Chances were created, moments of quality were still evident but Klopp’s young men ultimately never hit the heights he or they had hoped for.

It was essentially a training ground routine of attack vs. defence – something that can be done against six well-drilled defenders and still prove difficult to break down. This was against 10 defenders in a block, defending spaces and playing for the biggest result of their lives.

Without question, some Liverpool players should have performed better, but this was a long, long way from a disastrous result.

LIVERPOOL, ENGLAND - Saturday, January 7, 2017: Liverpool's manager Jürgen Klopp before the FA Cup 3rd Round match against Plymouth Argyle at Anfield. (Pic by David Rawcliffe/Propaganda)

Quite what has happened to an admittedly small section of Liverpool’s support remains baffling. If the Reds don’t win a game, there is a meltdown of seismic proportions, and most of the time it is completely uncalled for.

Having rattled off 12 points over Christmas from trips to Everton and Middlesbrough and home games with Man City and Stoke City, a draw with Sunderland was then seen as the end of the world.

13 points from a possible 15, at a relentless time of year. Terrible.

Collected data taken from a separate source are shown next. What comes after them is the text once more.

Relaxed structures: I4mm BaSrTi2O6(110) [perovskite (100)] on I41/a SrMoO4(001)

1 cell of BaSrTi2O6(110) on 1 of SrMoO4(001), with [1-11] along [100]; the film is strained by −3.3% and −3.8% in the plane and +2.7% along its normal. The learned potential PET-MAD placed the film on the substrate, for up to three pairs of terminations. DFT then relaxed up to 6 Å on each side of the interface, with the rest of the substrate held and the rest of the film rigid, and the same atoms of each slab alone.

The interface (5 Ba, 7 Mo, 58 O, 12 Sr and 10 Ti atoms), relaxed in r2SCAN+rVV10:
92
Lattice="5.3917 0 0 0 5.3917 0 0 0 53.76" pbc="T T F"
O 4.553 1.185 6.922
O 0.833 4.214 6.92
Mo 5.388 0.002 7.909
Sr 2.691 2.696 7.889
O 1.288 0.849 8.83
O 4.1 4.542 8.829
O 4.12 1.903 9.848
O 1.27 3.488 9.849
Sr 2.694 0 10.815
Mo 5.391 2.695 10.807
O 0.76 1.437 11.795
O 4.63 3.954 11.794
O 3.457 1.424 12.816
O 1.934 3.968 12.816
Sr 0 0 13.796
Mo 2.696 2.696 13.796
O 1.424 1.934 14.776
O 3.968 3.457 14.776
O 3.968 0.761 15.789
O 1.424 4.63 15.789
Mo 2.696 0 16.769
Sr 0 2.696 16.769
O 1.934 1.272 17.749
O 3.457 4.12 17.749
O 4.63 1.272 18.762
O 0.761 4.12 18.762
Mo 0 0 19.742
Sr 2.696 2.696 19.742
O 1.272 0.761 20.723
O 4.12 4.63 20.723
O 4.147 1.926 21.743
O 1.247 3.463 21.748
Mo 5.391 2.695 22.746
Sr 2.693 5.389 22.699
O 0.82 1.447 23.714
O 4.583 3.955 23.708
O 3.566 1.432 24.621
O 1.843 3.972 24.666
Mo 2.71 2.69 25.545
Sr 5.388 0.006 25.746
O 1.569 1.814 26.562
O 3.889 3.519 26.561
O 5.348 0.037 28.241
O 2.654 5.322 28.619
Ti 1.421 1.296 28.698
Ti 4.107 3.969 28.696
O 0.077 2.739 28.777
O 2.728 2.665 28.831
O 1.341 1.175 30.633
Ba 4.086 1.309 30.609
Sr 1.418 3.975 30.594
O 4.148 4.091 30.641
O 2.68 2.711 32.571
O 2.807 0.016 32.717
Ti 1.394 1.279 32.673
O 5.387 2.595 32.674
Ti 4.101 3.994 32.668
O 0.094 5.299 32.696
O 1.399 1.299 34.678
Sr 4.1 1.279 34.677
Ba 1.402 3.982 34.677
O 4.099 3.975 34.678
Ti 1.398 1.275 36.701
O 2.752 2.649 36.711
O 0.074 2.662 36.717
Ti 4.094 3.971 36.701
O 0.056 5.344 36.695
O 2.768 5.356 36.692
O 1.403 1.28 38.728
Ba 4.098 1.286 38.727
Sr 1.404 3.975 38.727
O 4.095 3.995 38.728
O 2.752 2.648 40.745
O 0.072 2.66 40.742
Ti 1.398 1.276 40.751
Ti 4.094 3.971 40.751
O 0.056 5.345 40.761
O 2.77 5.358 40.767
Sr 4.095 1.284 42.74
Ba 1.403 3.985 42.742
O 1.403 1.297 42.758
O 4.101 3.979 42.758
Ti 1.402 1.286 44.828
O 0.062 2.644 44.811
O 2.761 2.631 44.809
Ti 4.099 3.981 44.828
O 0.049 5.343 44.805
O 2.754 5.336 44.806
Sr 1.402 3.986 46.551
O 1.405 1.289 46.778
Ba 4.098 1.29 46.846
O 4.102 3.987 46.779

The strained slab of I4mm BaSrTi2O6(110) [perovskite (100)] alone (5 Ba, 30 O, 5 Sr and 10 Ti atoms), relaxed in r2SCAN+rVV10:
50
Lattice="5.3917 0 0 0 5.3917 0 0 0 32" pbc="T T F"
O 0.087 2.649 6.907
O 2.76 2.627 6.887
O 0.069 5.318 6.889
O 2.743 5.305 6.899
Ti 1.387 1.28 7.015
Ti 4.081 3.977 7.015
Sr 1.396 3.975 8.773
O 1.402 1.276 8.912
Ba 4.095 1.28 8.858
O 4.095 3.978 8.911
O 2.658 2.72 10.889
O 0.137 5.24 10.897
O 2.84 0.029 10.993
Ti 1.401 1.278 10.954
O 5.352 2.54 10.981
Ti 4.096 3.971 10.954
O 1.396 1.292 12.952
Sr 4.097 1.272 12.952
Ba 1.399 3.975 12.951
O 4.096 3.968 12.953
Ti 1.395 1.268 14.975
O 2.748 2.641 14.985
O 0.071 2.655 14.991
Ti 4.09 3.964 14.976
O 0.053 5.336 14.969
O 2.764 5.349 14.966
O 1.4 1.272 17.003
Ba 4.095 1.279 17.001
Sr 1.401 3.968 17.002
O 4.092 3.988 17.003
Ti 1.395 1.268 19.026
O 2.749 2.641 19.019
O 0.069 2.653 19.016
Ti 4.09 3.964 19.026
O 0.053 5.337 19.035
O 2.767 5.351 19.041
O 1.4 1.289 21.032
Sr 4.092 1.276 21.015
Ba 1.399 3.978 21.016
O 4.097 3.972 21.032
Ti 1.399 1.279 23.102
O 0.058 2.636 23.086
O 2.758 2.624 23.083
Ti 4.096 3.973 23.103
O 0.046 5.336 23.079
O 2.751 5.329 23.081
Sr 1.398 3.978 24.825
O 1.401 1.282 25.053
Ba 4.095 1.282 25.121
O 4.099 3.979 25.053

The interface (5 Ba, 7 Mo, 58 O, 12 Sr and 10 Ti atoms), relaxed in r2SCAN+rVV10:
92
Lattice="5.3917 0 0 0 5.3917 0 0 0 53.76" pbc="T T F"
O 4.553 1.185 6.768
O 0.833 4.214 6.765
Sr 2.691 2.696 7.735
Mo 5.388 0.002 7.754
O 1.288 0.849 8.676
O 4.1 4.542 8.674
O 4.12 1.903 9.693
O 1.27 3.488 9.694
Sr 2.694 0 10.661
Mo 5.391 2.695 10.652
O 0.76 1.437 11.64
O 4.63 3.954 11.64
O 3.457 1.424 12.662
O 1.934 3.968 12.662
Sr 0 0 13.642
Mo 2.696 2.696 13.642
O 1.424 1.934 14.622
O 3.968 3.457 14.622
O 3.968 0.761 15.635
O 1.424 4.63 15.635
Mo 2.696 0 16.615
Sr 0 2.696 16.615
O 1.934 1.272 17.595
O 3.457 4.12 17.595
O 4.63 1.272 18.608
O 0.761 4.12 18.608
Mo 0 0 19.588
Sr 2.696 2.696 19.588
O 1.272 0.761 20.568
O 4.12 4.63 20.568
O 4.135 1.936 21.594
O 1.245 3.466 21.627
Sr 2.669 0.012 22.559
Mo 5.365 2.715 22.608
O 0.812 1.505 23.602
O 4.595 4 23.575
O 3.559 1.467 24.395
O 1.91 4.13 24.695
Mo 2.757 2.714 25.391
Sr 5.318 0.083 25.674
O 1.61 1.818 26.369
O 4.057 3.335 26.413
O 5.128 0.247 28.397
Ba 2.435 0.314 28.606
O 2.363 3.047 28.751
Sr 5.118 2.982 28.773
O 1.094 1.597 30.645
O 3.805 1.675 30.58
Ti 2.408 3.004 30.58
Ti 5.109 0.295 30.675
O 1.02 4.33 30.656
O 3.731 4.394 30.652
Sr 2.397 0.303 32.688
O 5.083 0.309 32.653
O 2.414 2.992 32.715
Ba 5.099 2.997 32.685
Ti 5.084 0.306 34.694
O 1.077 1.632 34.685
O 3.762 1.648 34.704
Ti 2.388 3.002 34.694
O 1.065 4.344 34.688
O 3.775 4.326 34.71
Ba 2.399 0.302 36.72
O 5.108 0.305 36.721
O 2.392 2.997 36.721
Sr 5.088 2.996 36.72
Ti 5.084 0.306 38.744
O 3.761 1.648 38.738
Ti 2.388 3.002 38.744
O 3.773 4.328 38.735
O 1.079 1.63 38.76
O 1.066 4.344 38.754
Sr 2.392 0.3 40.77
O 5.088 0.301 40.771
O 2.412 3 40.771
Ba 5.095 2.998 40.77
Ti 5.086 0.303 42.76
O 1.059 1.649 42.778
O 3.747 1.638 42.783
Ti 2.392 2.999 42.76
O 3.768 4.331 42.797
O 1.073 4.356 42.772
Ba 2.402 0.303 44.849
O 5.105 0.3 44.806
O 2.397 2.994 44.806
Sr 5.092 3.004 44.915
Ti 5.092 0.314 46.698
Ti 2.393 3.009 46.698
O 1.057 1.643 46.841
O 3.771 1.65 46.827
O 1.048 4.319 46.832
O 3.771 4.321 46.829

The strained slab of I4mm BaSrTi2O6(110) [perovskite (100)] alone (5 Ba, 30 O, 5 Sr and 10 Ti atoms), relaxed in r2SCAN+rVV10:
50
Lattice="5.3917 0 0 0 5.3917 0 0 0 32" pbc="T T F"
Ba 2.336 0.344 6.872
O 5.033 0.343 6.94
O 2.332 3.039 6.94
Sr 5.032 3.04 7.166
Ti 5.03 0.343 8.892
O 3.634 1.642 8.921
O 0.947 1.732 8.914
Ti 2.336 3.04 8.893
O 3.726 4.344 8.907
O 1.037 4.437 8.926
Sr 2.33 0.346 10.981
O 5.023 0.342 10.961
O 2.342 3.042 10.96
Ba 5.031 3.04 10.98
Ti 5.017 0.349 12.972
O 1.01 1.675 12.963
O 3.695 1.691 12.982
Ti 2.321 3.045 12.972
O 0.998 4.387 12.966
O 3.708 4.369 12.988
Ba 2.332 0.344 14.998
O 5.041 0.347 14.999
O 2.325 3.039 14.999
Sr 5.021 3.039 14.998
Ti 5.017 0.349 17.022
O 1.012 1.673 17.038
O 3.694 1.691 17.016
Ti 2.321 3.045 17.022
O 0.999 4.387 17.032
O 3.706 4.371 17.013
Sr 2.325 0.343 19.048
O 5.021 0.344 19.049
O 2.345 3.043 19.049
Ba 5.028 3.04 19.048
Ti 5.019 0.346 21.038
Ti 2.325 3.042 21.038
O 1.006 4.398 21.05
O 0.992 1.692 21.056
O 3.68 1.681 21.061
O 3.701 4.374 21.075
Ba 2.335 0.346 23.127
O 5.038 0.343 23.084
O 2.33 3.037 23.084
Sr 5.025 3.046 23.193
Ti 5.025 0.357 24.976
Ti 2.327 3.052 24.976
O 0.99 1.686 25.119
O 3.704 1.693 25.105
O 0.981 4.362 25.11
O 3.704 4.363 25.107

A share of the spoils at home to Man United in October was no different, as was the 1-1 draw away to a very strong Tottenham side back in August.

If only this Liverpool team could be like they were in the 1970s and 1980s, when they didn’t drop a single point for two decades.

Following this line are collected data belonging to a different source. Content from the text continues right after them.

Relaxed surfaces of HfSiGe (Cmcm)

Miller indices refer to the conventional cell with roughly a = 3.7 Å, b = 14.9 Å, c = 3.7 Å. A slab's termination, or an adsorbate's site, needn't be the most stable one. Unless it was free, the lattice is the bulk crystal's, which may come from another functional.

A (010) slab with OH added as an adsorbate (Ge16HHf16OSi16), relaxed in r2SCAN with the first 24 atoms held:
50
Lattice="0 7.4208 0 -7.3807 -3.7104 0 0 0 28.1586" pbc="T T F"
Ge -6.458 0 6.38
Ge -2.768 0 6.38
Ge -6.458 3.71 6.38
Ge -2.768 3.71 6.38
Hf -4.613 -1.855 7.028
Hf -4.613 1.855 7.028
Hf -0.923 1.855 7.028
Hf -0.923 5.566 7.028
Si -6.458 -1.855 9.115
Si -4.613 0 9.108
Si -0.923 0 9.108
Si -6.458 1.855 9.115
Si -2.768 1.855 9.115
Si -4.613 3.71 9.108
Si -0.923 3.71 9.108
Si -2.768 5.566 9.115
Hf -6.458 0 11.213
Hf -2.768 0 11.213
Hf -6.458 3.71 11.213
Hf -2.768 3.71 11.213
Ge -4.613 -1.855 11.932
Ge -4.613 1.855 11.932
Ge -0.923 1.855 11.932
Ge -0.923 5.566 11.932
Ge -6.461 -1.854 13.732
Ge -6.459 1.862 13.728
Ge -2.77 1.861 13.732
Ge -2.768 5.567 13.725
Hf -4.613 0.002 14.444
Hf -0.93 0 14.441
Hf -4.613 3.715 14.446
Hf -0.921 3.719 14.441
Si -4.603 -1.854 16.545
Si -4.623 1.86 16.55
Si -0.928 1.857 16.532
Si -6.463 3.709 16.545
Si -6.457 0.016 16.552
Si -2.77 -0.003 16.559
Si -2.764 3.708 16.563
Si -0.929 5.57 16.555
Hf -6.482 -1.826 18.591
Hf -2.792 1.878 18.617
Hf -6.488 1.875 18.651
Hf -2.792 5.588 18.71
Ge -0.93 0.048 19.233
Ge -4.664 3.725 19.247
Ge -0.946 3.729 19.261
Ge -4.615 -0.012 19.505
O -3.616 -1.12 20.785
H -2.971 -0.575 21.255

A (010) slab with OH added as an adsorbate (Ge16HHf16OSi16), relaxed in r2SCAN with the first 24 atoms held:
50
Lattice="0 7.4208 0 -7.3807 -3.7104 0 0 0 28.1586" pbc="T T F"
Ge -6.458 0 6.38
Ge -2.768 0 6.38
Ge -6.458 3.71 6.38
Ge -2.768 3.71 6.38
Hf -4.613 -1.855 7.028
Hf -4.613 1.855 7.028
Hf -0.923 1.855 7.028
Hf -0.923 5.566 7.028
Si -6.458 -1.855 9.115
Si -4.613 0 9.108
Si -0.923 0 9.108
Si -6.458 1.855 9.115
Si -2.768 1.855 9.115
Si -4.613 3.71 9.108
Si -0.923 3.71 9.108
Si -2.768 5.566 9.115
Hf -6.458 0 11.213
Hf -2.768 0 11.213
Hf -6.458 3.71 11.213
Hf -2.768 3.71 11.213
Ge -4.613 -1.855 11.932
Ge -4.613 1.855 11.932
Ge -0.923 1.855 11.932
Ge -0.923 5.566 11.932
Ge -6.458 -1.855 13.712
Ge -6.458 1.855 13.736
Ge -2.77 1.856 13.736
Ge -2.766 5.566 13.736
Hf -4.622 -0.006 14.447
Hf -0.914 0.007 14.445
Hf -4.622 3.717 14.445
Hf -0.914 3.705 14.447
Si -4.634 -1.854 16.547
Si -2.766 0.002 16.529
Si -4.605 1.857 16.534
Si -0.902 1.856 16.547
Si -2.769 3.712 16.529
Si -0.93 5.568 16.534
Si -6.458 -0.008 16.58
Si -6.458 3.715 16.571
Hf -6.459 1.859 18.636
Hf -2.74 1.861 18.589
Hf -2.797 5.571 18.589
Hf -6.459 -1.839 18.989
Ge -4.567 0.05 19.243
Ge -0.961 -0.035 19.229
Ge -4.575 3.676 19.229
Ge -0.969 3.76 19.243
O -6.459 -1.901 20.971
H -6.467 -1.203 21.626

A (010) slab with OH added as an adsorbate (Ge16HHf16OSi16), relaxed in r2SCAN with the first 24 atoms held:
50
Lattice="0 7.4208 0 -7.3807 -3.7104 0 0 0 28.1586" pbc="T T F"
Ge -6.458 0 6.38
Ge -2.768 0 6.38
Ge -6.458 3.71 6.38
Ge -2.768 3.71 6.38
Hf -4.613 -1.855 7.028
Hf -4.613 1.855 7.028
Hf -0.923 1.855 7.028
Hf -0.923 5.566 7.028
Si -6.458 -1.855 9.115
Si -4.613 0 9.108
Si -0.923 0 9.108
Si -6.458 1.855 9.115
Si -2.768 1.855 9.115
Si -4.613 3.71 9.108
Si -0.923 3.71 9.108
Si -2.768 5.566 9.115
Hf -6.458 0 11.213
Hf -2.768 0 11.213
Hf -6.458 3.71 11.213
Hf -2.768 3.71 11.213
Ge -4.613 -1.855 11.932
Ge -4.613 1.855 11.932
Ge -0.923 1.855 11.932
Ge -0.923 5.566 11.932
Ge -6.458 -1.852 13.727
Ge -6.458 1.852 13.727
Ge -2.767 1.852 13.727
Ge -2.767 5.568 13.727
Hf -4.612 0 14.439
Hf -0.916 0 14.437
Hf -4.612 3.71 14.433
Hf -0.928 3.711 14.438
Si -4.612 -1.854 16.546
Si -6.467 -0.001 16.549
Si -2.757 0 16.549
Si -4.612 1.855 16.545
Si -0.923 1.855 16.539
Si -0.92 5.566 16.538
Si -6.452 3.712 16.554
Si -2.772 3.711 16.553
Hf -6.452 -1.843 18.624
Hf -6.45 1.846 18.623
Hf -2.772 1.845 18.623
Hf -2.771 5.576 18.623
Ge -0.9 0.001 19.244
Ge -0.943 3.712 19.246
Ge -4.611 -0.001 19.316
Ge -4.61 3.709 19.698
O -4.595 3.571 21.512
H -4.548 4.434 21.935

This current squad has experienced defeat just twice all season across three competitions, sits second in the Premier League and has a League Cup semi-final this week. Yet some are moaning?!

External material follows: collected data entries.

Relaxed structures: MgAg2GeSe4

Films of MgAg2GeSe4 with (100) faces were cut to different thicknesses. Each has the bulk's composition, and bare surfaces. The in-plane lattice was held at the bulk's, and all atoms relaxed.

MgAg2GeSe4 (I-4), relaxed in PBEsol:
{"group": "I-4", "cell": {"a": 5.928, "c": 11.481}, "sites": [["Ag", "2a", 0, 0, 0], ["Ag", "2d", 0, 0.5, 0.75], ["Ge", "2c", 0, 0.5, 0.25], ["Mg", "2b", 0, 0, 0.5], ["Se", "8g", 0.232, 0.2658, 0.3698]]}

The (100) surface of MgAg2GeSe4 (I-4), 5.9 Å film, relaxed in PBEsol:
16
Lattice="5.9268 0 0 0 11.4847 0 0 0 18.7438" pbc="T T F"
Se 2.247 9.235 7.185
Se 5.801 6.485 7.587
Se 1.548 1.83 7.923
Ag 3.369 7.079 8.068
Ag 5.278 2.93 8.262
Ge 0.636 8.439 8.702
Mg 2.771 11.134 8.82
Se 3.636 4.549 9.208
Se 5.254 10.292 9.536
Mg 0.193 5.392 9.924
Ge 2.327 2.697 10.042
Ag 3.612 8.672 10.482
Ag 5.521 1.337 10.675
Se 1.415 7.572 10.821
Se 3.089 0.743 11.157
Se 0.716 3.492 11.559

The (100) surface of MgAg2GeSe4 (I-4), 5.9 Å film, relaxed in r2SCAN:
16
Lattice="6.0262 0 0 0 11.3839 0 0 0 18.7438" pbc="T T F"
Se 2.228 9.194 7.164
Se 5.962 6.397 7.588
Se 1.629 1.837 7.919
Ag 3.506 7.061 7.859
Ag 5.373 2.827 8.282
Ge 0.651 8.368 8.689
Mg 2.886 11.067 8.768
Se 3.723 4.477 9.251
Se 5.317 10.169 9.493
Mg 0.127 5.375 9.976
Ge 2.362 2.676 10.055
Ag 3.667 8.519 10.462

Quite what the reaction would be like if the Reds were at the level they were at under Roy Hodgson doesn’t even bear thinking about.

Had the first-choice team turned up to Anfield and drawn 0-0 with Plymouth, chances are they would have deserved every bit of the flack that came their way, but this was a Liverpool team that was eligible to play in an under-23s match.

This hysteria that follows any dropped points never seemed to exist as much, but social media seems to create an unhealthy expectation.

If a bunch of teenagers – some of the biggest young talents in the entire country, by the way – are going to be slaughtered after one showing, what’s going to happen if Liverpool blow the Premier League title in the final weeks of the season?

The fact that we are all so desperate for that league crown may be part of the reason behind the current tension in the fanbase, but it still cannot be used as an excuse.

LIVERPOOL, ENGLAND - Saturday, January 7, 2017: Liverpool's Oviemuno Ovie Ejaria in action against Plymouth Argyle during the FA Cup 3rd Round match at Anfield. (Pic by David Rawcliffe/Propaganda)

One of the great beauties of football is the difference in opinion that it can generate, with each fan seeing the game differently from the next.

It’s fine to be critical when the players genuinely underperform, but not in these circumstances. Believe it or not, this season is going very well.

Rather than finding fault and moaning, perhaps look at the fact this was Liverpool’s youngest ever team, and what that says about the club at present, the manager – and the future.